This week we have an Open Source literary treat. It’s our producer Adam Colman in conversation with Ben Lerner, the MacArthur Genius who speaks as a poet, theorist, and storyteller in everything he writes. Ben Lerner’s latest novel, The Topeka School, has been leading lots of 2019 book-of-the-year-lists. It’s the third in a trilogy that includes Leaving the Atocha Station and 10:04. Our man Adam Colman is also the author of New Uses for Failure, the only book about Ben Lerner’s fiction not written by Ben Lerner himself. The two of them sat down in Brooklyn to talk about the emotional charge of literature, about auto-fiction (which is not about cars) and about the power of language most particularly in the scenes with of high school debate in The Topeka School, where success goes to the contestants who deploy what’s called “the spread,” a kind of weaponized rapid fire of information.

Adam and Ben.

A note from Adam: At the end of 2019, we’re looking back on a decade of disasters, but over the course of that same decade, Ben Lerner sensed glimmers of a better world. It’s this imaginative attention to our actual world that made me want to write a book about his fiction, which focuses on those glimmers of possibility found through language, through art. As he says in this conversation, he took to writing novels because they “seemed like a place where I could think through the question of the value of a lot of the arts I was engaged in, like poetry or visual art or whatever. And I’d like to dramatize . . . my anxiety about the value of artwork, but also my insistence on the value of artwork. And they could do it in a charged and funny and felt and hopefully entertaining way.” In this conversation, you’ll hear a case for why literary imagination matters—emotionally, politically, intellectually, and immediately.

* AIM OF THE TASK:
Answer these short questions using the text on the Ben Lerner conversation.
1. Which two books does the text name as part of a trilogy with The Topeka School?
2. In which place did the two men sit down to talk?
3. What does the note from Adam say Ben Lerner sensed over the course of the decade?

* ENTRIES PROVIDED:

1. Cd3Zn2Te5 (R3m), -1.5% uniaxial strain along [11-20]: vdW-DF-cx computed lowest direct band-gap energy E$_{dir}$ 0.539 eV [measured: Zn0.40Cd0.60Te (alloy, F-43m): band gap = 1.84 eV (film, 4.5 K, exciton photoluminescence plus binding energy)]
2. HfI$_{6}$Ru (P$\bar{3}$1m, No. 162), +1.5% biaxial strain parallel to (0001): HLE16 computed lowest direct band-gap energy E$_{dir}$ 1.299 eV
First-principles data

Formula, Space group, Case, Theory, Remark, E_f [eV atom⁻¹]
ZrSnS₃Se, Cm, "2D form, 1 monolayer", rev-vdW-DF2, -, -0.92
Ta₃Mo, P2₁/m, -, r²SCAN+D3(BJ)+SOC, doubtful: it includes the strain energy of another functional's geometry, -0.11
SrCa₃Au₂P₂, Cm, -, r2SCAN, -, -1.01
NbW₃Mo₂, Imma, -, r²SCAN+SOC, doubtful: it includes the strain energy of another functional's geometry, -0.06
SrPd₃Ga, P4/nmm, -, SCAN, doubtful: it includes the strain energy of another functional's geometry, -0.66
Hf₂VC₃, P3̄m1, -, PBEsol, -, -0.75
In3GaTeSe2S, P2/m, -, r²SCAN+D3(BJ), -, -0.58
cesium trifluoromethanolate, P2₁/c, -, SevenNet-0 (machine-learned potential), -, -2.02
Ti₃Au₃Zn₃Al₂Ga, P1̄, -, r2SCAN, -, -0.40
TiNb5W2Co4, I4/mmm, -, SevenNet-0 (machine-learned potential), -, -0.11
Mg₆CuZn, I4/mmm, -, PET-MAD-S 1.6 (machine-learned potential), -, -0.03
Zn₂Mo₃O₈, P6₃mc, -, r2SCAN, doubtful: it includes the strain energy of another functional's geometry, -1.97
IrGa2O6, Pnnm, -, N12, doubtful: it includes the strain energy of another functional's geometry, -1.22
MgCu4P2, P42/mnm, -, r2SCAN, -, -0.26
V₂RhC, R3m, -, MACE-MPA-0 (machine-learned potential), -, -0.53
SrCa₂Pd₂, P4/mbm, -, r²SCAN+SOC, -, -0.53
YInBi2, P4/mmm, -, PBEsol, -, -0.47
CaCdI₄, C2/m, "2D form, 1 monolayer", r²SCAN+D3(BJ), -, -1.46
Pb2Sn8SeSTe8, Cmmm, -, r2SCAN, doubtful, -0.36
Rb₇KH₂Cl₂Br₄, Cm, -, r2SCAN, -, -1.64
Au2Ag3, Fdd2, -, PBEsol, -, 0.00
LiAgAl₂Se₄, I4̄, -, HSE06, -, -1.01
Pd5Ge, C2/m, -, PBEsol, -, -0.33
ZnTiN2, Pna21, -, HSE06, -, -0.98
Simulation summary

According to PET-OMat-S (machine-learned potential), a neutral Pd vacancy (site 1 of 3) in Sr2Pd4Zn3Al (P-4m2) (30-atom cell, from the pure elements) has a defect formation energy of 1.31 eV.
According to r2SCAN meta-GGA, a substitutional Ge impurity at the C site in trigonal discandium carbide (P-3m1) (25% Ge) has a density of states within about 0.4 eV of the Fermi level of 0.818 states/eV per atom.
At the r2SCAN meta-GGA level, a substitutional Sb impurity at the Si site in cubic IrNiSi (F-43m) (1 in 8) shows a substitution energy of 2.34 eV.
At the r2SCAN meta-GGA level, orthorhombic Al2AsP (Pca21) shows a volume of 20.0 Å³ per atom.
At the HSE06 hybrid DFT level, the neutral H interstitial in rhombohedral CoGe4Pd (R-3m) (24-atom cell, from the pure elements) (remark: doubtful: it includes the strain energy of another functional's geometry) shows a defect formation energy of 0.91 eV.
According to HISS, a (11-20) slab of trigonal O6Pd2Zr (P-31m) (10.2 Å film) has an ionization potential of 8.44 eV.
According to r2SCAN meta-GGA, a substitutional Ga impurity at the In site in tetragonal AgInZr2 (I4/mmm) (1 in 8) has a substitution energy of -0.26 eV.
According to r2SCAN meta-GGA, a substitutional Fe impurity at the Co site in hexagonal Co6HfSi6 (P6/mmm) (5.56% Fe) (remark: doubtful: the cells may differ in a second way, such as a distortion that only some of them made, so their differences needn't come from the stated change) has a density of states within about 0.4 eV of the Fermi level of 0.472 states/eV per atom.
According to HISS, a (11-20) slab of rhombohedral Co2Sb3 (R-3c) (9.6 Å film) (remark: doubtful: it includes the strain energy of another functional's geometry) has a surface energy of 1.25 J/m².
At the DFT (PBEsol) level, Ga substituting for Zn in Ti2RuZn (P4/mmm) (1 in 8) shows a density of states within about 0.4 eV of the Fermi level of 0.563 states/eV per atom.
According to HSE06 hybrid DFT, a (111) slab of cubic Cl6Cs2Th (Fm-3m) (6.2 Å film) has a calculated band gap of 6.74 eV.
According to HSE06 hybrid DFT, Cr substituting for Al in MoSi2-type Au2Al (I4/mmm) (1 in 9) (remark: doubtful: it includes the strain energy of another functional's geometry) has a substitution energy of 0.49 eV.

Computed values

We ran r²SCAN on rhombohedral zinc scandium gallium oxide ZnScGaO4 in R3m and found that its bulk modulus B_0 is 185 GPa.
When tetragonal intermetallic SrZnGa3 in I-4m2 is calculated with r²SCAN, the distance between nearest gallium atoms is 2.54 Å, the minimum zinc–gallium bond distance d_min is 2.61 Å and the minimum strontium–gallium bond distance d_min is 3.31 Å.
When VS2 in Fmm2 is calculated with r²SCAN+rVV10, the electron occupation of the 3d subshell per vanadium atom is 3.8, the V 3d-band center vs. VBM (occupied states) is -2.71 eV, the electron occupation of the 3p subshell per sulfur atom is 4.4 and the S 3p-band center vs. VBM (occupied states) is -3.31 eV.
When monoclinic strontium tin sulfide SrSn3S4 in Pm is calculated with r²SCAN+rVV10, the n-type DOS effective mass is 0.53 m₀, the effective conduction band density of states (300 K) is 9.8e+18 per cm³, the energy separation between the two lowest conduction bands is 0.27 eV, the valence-band hole effective mass is 0.33 m₀, the density of states effective mass of holes is 0.69 m₀ and the N_V (300 K) is 1.4e+19 per cm³.
We ran r²SCAN+U shifted to the HSE06 gap on tetragonal LiFe(HPO3)2 in I-42d and found that its refractive index n (λ → ∞) is 1.68, its high-frequency dielectric constant is 2.81, its index of refraction at 589 nm is 1.71, its birefringence in the long-wavelength limit is 0.008, its double refraction for 589 nm light is 0.007 and its ν_d is 27.
When rhombohedral rubidium chromium molybdenum nitride Rb2CrMoN4 in R3 is calculated with HSE, the calculated E_g^dir is 1.54 eV.
We ran HSE on triclinic Cs4TcSiS6 in P1 and found that its calculated E_g^dir is 1.99 eV.
When monoclinic intermetallic Co3Ni2Ir3 in C2/m is calculated with r²SCAN, the net spin moment is 1.16 Bohr magnetons per atom.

1. NpInPbBr$_{6}$ (P$\bar{3}$1c, #163): r2SCAN+U field gradient Vzz (Br) -11.5 ×10²¹ V/m², field gradient's asymmetry (Br) 0.45, quadrupole coupling size (Br) 85.6 MHz, highest NQR line (Br) 44.2 MHz
2. Tl$_{3}$K$_{2}$RbBr$_{6}$ (C2/m, #12): r2SCAN+rVV10 field gradient Vzz (Rb) -0.81 ×10²¹ V/m², field gradient's asymmetry (Rb) 0.63, quadrupole coupling size (Rb) 2.62 MHz, highest NQR line (Rb) 1.39 MHz, field gradient Vzz (K) -0.21 ×10²¹ V/m², field gradient's asymmetry (K) 0.39
3. Sn$_{2}$Au$_{2}$Y (P2$_{1}$/m, #11): DFT (r2SCAN) field gradient Vzz (Y) 4.48 ×10²¹ V/m², field gradient's asymmetry (Y) 0.52
4. Tl4La3PuS8 (R-3m): r2SCAN+rVV10 field gradient Vzz (La) 6.05 ×10²¹ V/m², field gradient's asymmetry (La) 0.20, quadrupole coupling size (La) 30.1 MHz, highest NQR line (La) 6.43 MHz
5. Zn$_{2}$Cu$_{2}$Ca (I4/mmm, #139): DFT (r2SCAN) field gradient Vzz (Ca) 0.79 ×10²¹ V/m², field gradient's asymmetry (Ca) 0.00, quadrupole coupling size (Ca) 0.777 MHz, highest NQR line (Ca) 0.166 MHz
6. Au$_{5}$Ca$_{6}$P (Immm, #71): DFT (r2SCAN) field gradient Vzz (P) -0.43 ×10²¹ V/m², field gradient's asymmetry (P) 0.52
7. PtC4N2H16Cl6 (Immm): r2SCAN+rVV10 field gradient Vzz (N) 1.55 ×10²¹ V/m², field gradient's asymmetry (N) 0.97, quadrupole coupling size (N) 0.766 MHz, highest NQR line (N) 0.760 MHz, field gradient Vzz (C) 4.09 ×10²¹ V/m², field gradient's asymmetry (C) 0.03
8. CuIn5Te8 (P-42m): r2SCAN+rVV10 field gradient Vzz (Cu) -0.85 ×10²¹ V/m², field gradient's asymmetry (Cu) 0.00, quadrupole coupling size (Cu) 4.51 MHz, highest NQR line (Cu) 2.26 MHz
Task: estimate the transition-state theory on HSE06-D3(BJ)//r²SCAN+rVV10 result for the reaction O-H* + AlHMe2 → O-AlMe2* + H2 (first ligand exchange) on (101)-oriented alpha-cristobalite SiO2 with a silanol number of 4.9 OH/nm2 (all single silanols) (simulation cell of area 1.63 nm²) (remark: r2SCAN+rVV10 missed its lab check on barriers).
Answer: common logarithm of the rate coefficient in s⁻¹ for reaction from the adsorbed state at T = 100 °C 4.5, common logarithm of the rate coefficient in s⁻¹ for reaction from the adsorbed state at T = 200 °C 6.3, common logarithm of the rate coefficient in s⁻¹ for reaction from the adsorbed state at T = 300 °C 7.4 and common logarithm of the rate coefficient in s⁻¹ for reaction from the adsorbed state at T = 400 °C 8.2

Q: What does transition-state theory on r²SCAN+rVV10 give for the reaction B2H6(g) → BH3* + BH3* (dissociative adsorption; the two halves go to opposite ends of two neighbouring dimers) at whichever two nearby dimer atoms give the lowest path (bare Si and bare Si) on clean silicon (001) surface with a 2×1 reconstruction (surface supercell of 2.36 nm²) (remark: this method missed its lab check on barriers)?
A: The log10 of the rate constant in s⁻¹ from an intermediate at 800 °C is 9.9 and the log10 of the rate constant in s⁻¹ from an intermediate at 1000 °C is 10.5.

Calculated properties

## tetragonal As2CaSi in No. 122
DFT (r2SCAN) results
remark: signs depend on the cell's orientation
r63^el: -1.38 pm/V
r41^el: -1.50 pm/V

## orthorhombic Al2SSe2 in No. 44
r2SCAN and r2SCAN+rVV10 results
remark: signs depend on the cell's orientation
r51^el: 1.30 pm/V
r23^el: -1.57 pm/V
r42^el: -1.60 pm/V
r13^el: 1.24 pm/V
r33^el: 0.51 pm/V

## cubic AlGa3P4 in No. 215
DFT (r2SCAN) results
remark: signs depend on the cell's orientation
r41^el: -1.78 pm/V

## SnGe4O9 in C2
DFT (r2SCAN) results
remark: signs depend on the cell's orientation
r61^el: -0.29 pm/V
r63^el: -0.04 pm/V
r22^el: -0.25 pm/V
r41^el: -0.03 pm/V
r43^el: 0.02 pm/V
r12^el: -0.29 pm/V

## tetragonal AgCd2GaS4 in No. 121
DFT (r2SCAN) results
remark: signs depend on the cell's orientation
r41^el: 1.55 pm/V
r63^el: 1.51 pm/V

## monoclinic In4S4Si in No. 9
r2SCAN and r2SCAN+rVV10 results
remark: signs depend on the cell's orientation
r11^el: -1.12 pm/V
r31^el: -0.31 pm/V
r33^el: -1.24 pm/V
r21^el: 0.07 pm/V
r53^el: -0.27 pm/V
r42^el: 0.25 pm/V

## monoclinic Se2TeZn3 in No. 9
r2SCAN and r2SCAN+rVV10 results
remark: signs depend on the cell's orientation
r33^el: 2.91 pm/V
r21^el: 2.08 pm/V
r62^el: 2.07 pm/V
r11^el: -2.03 pm/V
r42^el: -1.46 pm/V
r23^el: -1.47 pm/V

## monoclinic LaO4Y in No. 8
DFT (r2SCAN) results
remark: signs depend on the cell's orientation
r13^el: 0.66 pm/V
r53^el: -0.58 pm/V
r21^el: -0.11 pm/V
r62^el: -0.11 pm/V
r31^el: -0.59 pm/V
r42^el: -0.20 pm/V

## rhombohedral Ag3F3O3W in No. 146
DFT (r2SCAN) results
remark: signs depend on the cell's orientation
r33^el: 1.44 pm/V
r51^el: -1.15 pm/V
r22^el: 0.74 pm/V
r13^el: -0.94 pm/V
r11^el: -0.62 pm/V
r41^el: 0.00 pm/V

## monoclinic Ge2S3Se in No. 8
r2SCAN and r2SCAN+rVV10 results
remark: signs depend on the cell's orientation
r11^el: -0.49 pm/V
r23^el: -0.27 pm/V
r33^el: -0.06 pm/V
r42^el: -0.40 pm/V
r53^el: -0.21 pm/V
r51^el: -0.06 pm/V

## monoclinic CaLaMgO6Ta in No. 7
DFT (r2SCAN) results
remark: signs depend on the cell's orientation
r42^el: -0.54 pm/V
r23^el: -0.54 pm/V
r51^el: 0.42 pm/V
r13^el: 0.41 pm/V
r11^el: -0.16 pm/V
r31^el: 0.13 pm/V

## cubic Mg4N12OP6 in No. 217
DFT (r2SCAN) results
remark: signs depend on the cell's orientation
r41^el: -0.80 pm/V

compound, symmetry, case, method, remark, result
non-crystalline InGaZnO4, -, "H atom (neighbours In at 2.06 Å (which has 5 O), In at 2.08 Å (5 O); nearest O at 2.32 and 2.48 Å) at interstitial H (charge -1; as H on metal; nearest metals In at 2.1 Å, In at 2.1 Å, Zn at 2.7 Å, Ga at 2.7 Å and In at 2.7 Å)", DFT-r2SCAN, "such values missed their lab check, which had only other elements; a learned potential made the glass; usually not the lowest form at this charge", quadrupole coupling C_Q of ²H 0.024 MHz; field-gradient asymmetry η 0.59
α-quartz SiO2, P3221, "As on Si's site next to N on O's site, charge +1, spin 1/2, about C1 symmetry, nucleus: O with 1 Si at 1.67 Å and 1 As at 1.68 Å, 2.75 Å from the atom with the most spin", DFT-HSE06, -, net p spin on the atom (in its PAW sphere) 0.021 electrons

formula	space group	case	functional	remark	result
TiIn6	Fm-3m	-	WC	-	formation energy -0.02 eV per atom
Mg2Pt6C	Fm-3m	lattice fixed to that of Mg2Rh6C	SCAN+rVV10	-	density of states within about 0.2 eV of the Fermi level 0.117 states/eV per atom
ScZr3N4	Pm-3m	-	hybrid DFT (HSE06)	-	calculated band gap 0.00 eV
FrMnCl3	P63/mmc	-	DFT-PBEsol	not the ground state	volume 28.4 Å³ per atom
InGa3P3Sb	R3m	-	HISS	-	calculated smallest direct gap 0.727 eV
Ta3In	P4/mmm	-	rMS-RPBEl	-	calculated band gap 0.00 eV
BeOsSi	I4mm	-	DFT (LDA)	-	formation energy -0.50 eV per atom
K3Na6As2P	Immm	-	DFT (r2SCAN)	-	mean electronic relative permittivity 6.224; long-wavelength refractive index (mean over directions) 2.495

* TASK OUTPUT:
1. Leaving the Atocha Station and 10:04.
2. Brooklyn.
3. Glimmers of a better world.